In our example with the equation \(4x - 5y = 10\), we set \(y = 0\) and solve for x. That changes the equation to \(4x = 10\). Dividing each side by 4 to isolate x, we find \(x = \frac{10}{4} = 2.5\). Hence, the x-intercept is the point on the graph \((2.5, 0)\).

• Always: Set y to zero.
• Solve: For x in terms of the other coefficients.
• Remember: The x-intercept is always where y equals zero.

The y-intercept is the point where the graph crosses the y-axis. This point occurs when the value of x is zero. To find it, we need to substitute x with 0 in the equation and solve for y.
For our row equation \(4x - 5y = 10\), replacing x with 0 we get \(-5y = 10\). Now, when we divide by -5, we find \(y = \frac{10}{-5} = -2\). Therefore, the y-intercept is represented as \((0, -2)\).

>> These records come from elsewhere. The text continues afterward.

Calculated properties

Calculations on LaZrN$_2$ (R$\bar{3}$m) ((0001) plane strained biaxially by +2.25%, remaining dimensions unchanged) with PET-MAD-S 1.6 (machine-learned potential) yield an E$_{strained}$ − E$_{unstrained}$ of 16.00 meV atom⁻¹ and a mean in-plane stress (negative in compression) of 7.483 GPa.
Calculations on Au$_3$PSe$_4$ (Pmn2$_1$) with r2SCAN+rVV10 yield a computed VBM–CBM gap of 0.47 eV.
With r2SCAN meta-GGA, we obtain for Sc$_2$AsSbO$_8$ (Cmmm) an atomic volume of 11.2 A^3/atom.
Calculations on WAsS$_5$ (C2/c) with AM05 (remark: doubtful: it includes the strain energy of another functional's geometry) yield a ΔH$_f$ of -0.09 eV/atom.
Calculations on MnPd$_7$ (I4/mmm) with MACE-MPA-0 (machine-learned potential) yield a Debye temperature from elastic constants of 296.9 K.
Calculations on cubic Laves phase YCo2 (Fd-3m) (+1.6% biaxial strain in the (111) plane) with GGA-PBEsol yield a computed VBM–CBM gap of 0.00 eV. Experiment gives unstrained YCo2 (Fd-3m) a band gap of 0 eV (a metal, no gap).
With r2SCAN meta-GGA, we obtain for CrMoIr2 (P2/m) a reflectance (589 nm) of 63.16 %, an index of refraction at 589 nm of 5.196, a k (589 nm) of 4.247, an index of refraction at 193 nm of 1.155 and a k (193 nm) of 2.919.
Calculations on ReCr$_8$ (I4/mmm) with GGA-PBEsol yield an atomic volume of 11.6 A^3/atom.
With r2SCAN meta-GGA, we obtain for Au5AgSb (P4/mmm) (-1.5% biaxial strain in the (100) plane) an atomic volume of 19.6 A^3/atom.
With r2SCAN meta-GGA, we obtain for Pb2AgCuS2F2 (P-4m2) an atomic volume of 18.1 A^3/atom.
Calculations on Mg$_5$PdIn$_2$ (I4/mmm) (+0.5% biaxial strain parallel to (001)) with SCAN (remark: doubtful) yield a near-Fermi-level density of states (DOS, window half-width ≈ 0.2 eV) of 0.312 states/eV per atom.
With optB88-vdW, we obtain for anticotunnite Mg$_2$Ge a computed VBM–CBM gap of 0.00 eV. Experimentally, Mg2Ge (CaF2 type, Fm-3m) has a band gap of 0.57 eV (indirect, optical).
Calculations on CCl2OS (P21/c) with rVV10 yield a ΔH$_f$ of -0.57 eV/atom.
With r2SCAN+D3(BJ), we obtain for CBrN (Imm2) a m$_e$* of 0.76 m₀.
With HSE06+D3(BJ), we obtain for ordered Ga$_{0.875}$Al$_{0.125}$Te (P3m1) a computed smallest direct gap of 1.514 eV.
With HSE06 hybrid DFT, we obtain for Ag$_2$ZnSiSSe$_3$ (Cm) ((001) plane strained biaxially by +2.4%, remaining dimensions unchanged) a computed smallest direct gap of 1.790 eV.
With GGA-PBEsol, we obtain for Cr$_2$B (I4/mcm) (under uniaxial strain of +1% in the [001] direction) an atomic volume of 9.2 A^3/atom. Experimentally, unstrained Cr2B (I4/mcm) has a volume of 9.67 Å³/atom (diffraction).
Calculations on Nb2O5 (Pmma) with r2SCAN meta-GGA yield an a of 7.365 angstrom, a unit cell dimension b of 3.838 angstrom, a c of 6.182 angstrom, a ρ of 5.051 g/cc, a mean nearest-neighbor separation of 1.929 angstrom and a minimum first-shell distance around O of 1.913 angstrom. Measurements on Nb2O5 (phase not stated) find a density of 4.47 g/cm³ (given as specific gravity).
With revTPSS, we obtain for KTlCdSnSe$_4$ (I222) a m$_e$* of 0.46 m₀.
With HSE06 hybrid DFT, we obtain for YAlB2O6 (R-3) a ρ of 3.992 g/cc, a mean nearest-neighbor separation of 1.520 angstrom, an a of 4.694 angstrom, a c of 15.27 angstrom and an average Al-site bond length (6 nearest neighbors) of 1.914 angstrom.
With MACE-MPA-0 (machine-learned potential), we obtain for corundum-type V2O3 (R-3c) (+1% biaxial strain in the (11-20) plane) an atomic volume of 10.8 A^3/atom. In experiments on unstrained V2O3 (R-3c), the volume is 9.86 Å³/atom (diffraction).
Calculations on SbP (C2/m) (at 1 gigapascals) with r2SCAN meta-GGA yield a near-Fermi-level density of states (DOS, window half-width ≈ 0.2 eV) of 0.208 states/eV per atom and a mean Fermi velocity ⟨v$_F$⟩ of 10.57 10⁵ m/s.
With rSCAN, we obtain for fluorite-type FeSi$_2$ a near-Fermi-level density of states (DOS, window half-width ≈ 0.2 eV) of 0.853 states/eV per atom and a mean Fermi velocity ⟨v$_F$⟩ of 4.238 10⁵ m/s.
With HSE06 hybrid DFT, we obtain for Fe$_6$BSi$_2$ (P$\bar{6}$2m) (+3% biaxial strain parallel to (0001)) a computed VBM–CBM gap of 0.00 eV.
With PBEsol+SOC, we obtain for CaMn$_3$SiGe$_3$O$_{12}$ (R$\bar{3}$) (remark: not the ground state) a computed VBM–CBM gap of 0.37 eV.
Calculations on TlHCl$_2$ (P2$_1$/m) with r2SCAN+rVV10 (remark: doubtful: it relaxed to a cell whose proportions differ from the given one's by over 8%; without LO-TO splitting) yield a top zone-centre optical mode of 2340 1/cm.
Calculations on CdHg$_3$MgTe$_5$ (R3m) with vdW-DF2 yield a ΔH$_f$ of -0.27 eV/atom.
With GGA-PBEsol, we obtain for MgCoSn (P4/nmm) (cell parameters taken from MgCoGe) a near-Fermi-level density of states (DOS, window half-width ≈ 0.2 eV) of 0.463 states/eV per atom, a stiffness matrix element C11 of 254.4 GPa, a stiffness matrix element C12 of 142.8 GPa, a stiffness matrix element C13 of 94.21 GPa, a stiffness matrix element C33 of 258.6 GPa and a stiffness matrix element C44 of -6.33 GPa.
Calculations on PtSnMoS6 (P3m1) (on the lattice of PtSnMoSe6) with r2SCAN+rVV10 yield a mean nearest-neighbor separation of 2.499 angstrom and an average S-site bond length (3 nearest neighbors) of 2.500 angstrom.
With HSE06+D3(BJ), we obtain for AuBiO$_2$ (P2$_1$/m) (remark: doubtful: it includes the strain energy of another functional's geometry) a ΔH$_f$ of -0.69 eV/atom.
With r2SCAN+D3(BJ), we obtain for C$_{14}$H$_{14}$N$_4$O$_6$ (P$\bar{1}$) (under uniaxial strain of +1.5% in the [100] direction) (remark: without LO-TO splitting) a top zone-centre optical mode of 3456 1/cm.
With DFT-LDA, we obtain for SiSeS (P4/mbm) a computed VBM–CBM gap of 0.00 eV.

Computed values

Ba1 Hf1 S4 Sr1 (space group P2₁/m) was studied in MACE-MPA-0 (machine-learned potential), where its ΔE_f equals -1.86 eV/atom. Bi3 Cs3 S1 Se3 Te2 (space group Cm) was studied in DFT (PBEsol) (remark: without LO-TO splitting), where its highest phonon wavenumber at q = 0 (without LO–TO splitting) equals 191 cm^-1. Within HISS, C1 Ge13 (space group I4̄m2) (biaxially strained by +2% in the (001) plane) (remark: doubtful) is found to have a calculated smallest direct gap of 0.381 eV. Within DFT (PBEsol), Cu5 Si1 Sn1 (space group P4/mmm) is found to have a softest optical mode frequency at q = 0 (negative if unstable) of 73.30 cm^-1. Within LAK, Ba3GeN (space group Pm-3m) is found to have a volume of 33.6 Å3/atom. Cs1 Rb1 Se4 Y2 (space group P6̄m2) was studied in mBJ, where its calculated band gap equals 2.76 eV. Within optB88-vdW, Ge3 Pb1 Si2 (space group P3m1) is found to have a ΔE_f of 0.22 eV/atom. selenious anhydride (SeO₂) (space group C2/c) was studied in rVV10 (remark: without LO-TO splitting), where its highest phonon wavenumber at q = 0 (without LO–TO splitting) equals 689 cm^-1. Within DFT (PBEsol), Hf2N2Se (space group P63/mmc) (+1.5% biaxial strain in the (0001) plane, other dimensions held) is found to have a calculated band gap of 0.54 eV. Within r2SCAN+SOC, Ge1 Mo1 Si1 (space group C2/c) (same cell size and shape as TiGeSi) is found to have a density of states within about 0.2 eV of the Fermi energy of 0.144 states/eV per atom. Nb1 Se2 Te2 W1 (space group P6̄m2) was studied in rVV10 (remark: without LO-TO splitting), where its highest phonon wavenumber at q = 0 (without LO–TO splitting) equals 268 cm^-1. ScTe (space group P-6m2) was studied in HSE12+SOC, where its density of states within about 0.2 eV of the Fermi energy equals 0.914 states/eV per atom and its average v_F equals 3.878 10⁵ m/s. Within HSE06 hybrid DFT, ordered Ga₀.₅Al₀.₅N (space group R3m) (-0.5% strain applied along the [112̄0] axis) is found to have a calculated band gap of 4.01 eV. Au1 C1 Fe1 Sc2 (space group P4/mmm) (4 GPa) was studied in PBEsol+DMFT, where its largest persistent d-electron local moment in the paramagnet equals 0.408 μ_B, its maximum instantaneous local moment of a d shell equals 1.799 μ_B and its quasiparticle mass renormalization equals 1.339. Within GLLB-SC, Cd1 Pb1 S1 Se1 (space group P3m1) is found to have a calculated band gap of 2.40 eV. Au2 Cu1 Ni1 Sn2 (space group Immm) (4 GPa) was studied in r2SCAN meta-GGA, where its softest optical mode frequency at q = 0 (negative if unstable) equals 54.38 cm^-1. Within r2SCAN meta-GGA, As3 Ga1 In4 P2 (space group Imm2) is found to have a largest Ga–ligand distance in the first coordination shell of 2.492 Å. Cu2 O4 Si1 (space group I4̄2d) (+1.6% (001) biaxial strain, out-of-plane dimension fixed) was studied in r2SCAN+D4, where its density of states within about 0.4 eV of the Fermi energy equals 0.400 states/eV per atom, its electron spin polarization in an energy window around E_F equals -80.41 %, its max. atomic spin moment m_s equals 0.701 μ_B, its strain energy per atom equals 5.772 meV per atom and its mean in-plane stress (negative in compression) equals 5.038 GPa. HfTiW (space group Imma) was studied in SCAN, where its density of states within about 0.2 eV of the Fermi energy equals 1.537 states/eV per atom. Cd1 Pb2 S5 Sn2 (space group R3̄m) was studied in WC, where its ΔE_f equals -0.58 eV/atom. Co1 Fe2 Ni1 P4 Pd4 (space group I4̄2m) (applied [100]–[001] shear of +2.25%) was studied in MACE-MPA-0 (machine-learned potential), where its strain energy per atom equals 1.063 meV per atom and its shear stress component equals 1.188 GPa. Within DFT (PBEsol), Ni6 W1 Zn1 (space group P4/mmm) (+2% (001) biaxial strain, out-of-plane dimension fixed) (remark: without LO-TO splitting) is found to have a highest phonon wavenumber at q = 0 (without LO–TO splitting) of 264 cm^-1. As1 Cu1 In2 Te2 (space group I4̄m2) was studied in B3PW91, where its calculated smallest direct gap equals 0.766 eV. Within r2SCAN meta-GGA, As1 B5 Bi2 P2 (space group C2) (10 GPa) is found to have a largest Bi–ligand distance in the first coordination shell of 2.299 Å and a dilatation ΔV/V of -6.761 %.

• Important: Set x to zero to find y-intercept.
• Calculate: Solve for y with x set to zero.
• Conclusion: The y-intercept depicts the graph’s vertical crossing.

Linear equations are fundamental in mathematics and represent a straight line when graphed on a coordinate plane. These equations generally follow the format \(Ax + By = C\), where A, B, and C are constants.
Understanding a linear equation is crucial because it helps in predicting values and understanding relationships between variables. Let's break down the key components:

• Standard form: \(Ax + By = C\) is useful for finding intercepts.
• Slope-Intercept form: Often written as \(y = mx + b\), showcases the slope \(m\) and the y-intercept \(b\).
• Gradient: The slope tells us the steepness of the line and direction of the graph.

Linear equations are omnipresent in various fields such as economics, science, and everyday problem-solving, making their understanding essential.